Dedicated ETL Server??

We are in the process of evaluating Talend, as well as other ETL tools. One of the things we are trying to vet is hardware setup that will give us optimal job performance. Our ETLs will have Oracle sources and Oracle targets, possibly on different database servers.
My understanding (and please correct me if I am wrong) is that if we leverage ELT components, the bulk of the work during execution of the job occurs on the two database servers. In this situation, where would Talend reside? Or is that irrelevant since the db servers are doing all of the work anyway?
If we leverage ETL components, the bulk of the work during execution of the job occurs on the machine where Talend resides, correct?

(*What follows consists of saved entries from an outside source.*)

Computed values

Formula  Functional  Conduction-band density-of-states effective mass [mₑ]  Effective density of states for electrons at T = 300 K [per cm³]  gap to the next-higher conduction band [eV]  Effective mass of a hole (m*h) [mₑ]  Valence-band density-of-states effective mass [mₑ]  300 K effective density of valence-band states NV [per cm³]  lab value
baddeleyite-type TiO₂  r²SCAN  6.1  3.8e+20  0.00  1.6  2.9  1.2e+20  TiO2 (anatase, I41/amd): hole mass = 0.8 m_e (298 K)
[RPBE] diffusion of the Al self-interstitial along the (101)[010] symmetric tilt grain boundary in θ-CuAl2 (remark: not checked against measurements; the defect's lowest form includes an antisite, and might come apart; a lower structure of the clean boundary exists): segregation energy from the same defect in bulk CuAl2 (negative if bound) = -0.65 eV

Q: What does r²SCAN+rVV10 with HSE06 band edges give for Fm-3m CaF2(111) on P-3m1 La2O3(0001)?
A: The valence offset (film less substrate) is -2.53 eV and the conduction offset (film less substrate) is 1.69 eV.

Does this mean Talend should be installed on its own dedicated server to optimize performance?
Any response is greatly appreciated! If you can post your opinions, as well as links pointing to relevant documentation, that would be most helpful.
Thank you!
1 REPLY

Re: Dedicated ETL Server??

Overall, you will want fast network,disks and lots of memory. As long as your ETL server has sufficient free IO's and memory, there is no need to provision a dedicated server. On to the details:
1) when you hear ELT, think SQL. I'm not a fan of the ELT components in Talend, I find it easier and more maintainable to just write the queries myself-- but this decision will come down to the SQL expertise of your team, the components may be a better choice if you do not have good query jockeys. You cannot do ELT between physically separated DB's (for your case, you can create DB links to accomplish this)
2) In general, Talend jobs will be IO and Memory hungry, but will use relatively few CPU cycles. Because of this, your biggest concern when provisioning and designing the hardware is IO. The faster and more efficient your full cycle IO (source->etl->target) the faster and more efficient your jobs will run. Most DBA's will scream, but I have found that hosting the ETL on the same server as the target DB will give you the fastest and most efficient ETL (They hate it for good reason, ETL will use DB IO resources and can impact preformance). If you cant convince DBAs to carve out some room in their kingdom, keep in mind that IO (throughput and latency) are your biggest bottlenecks, and build your network and hardware to optimize for these.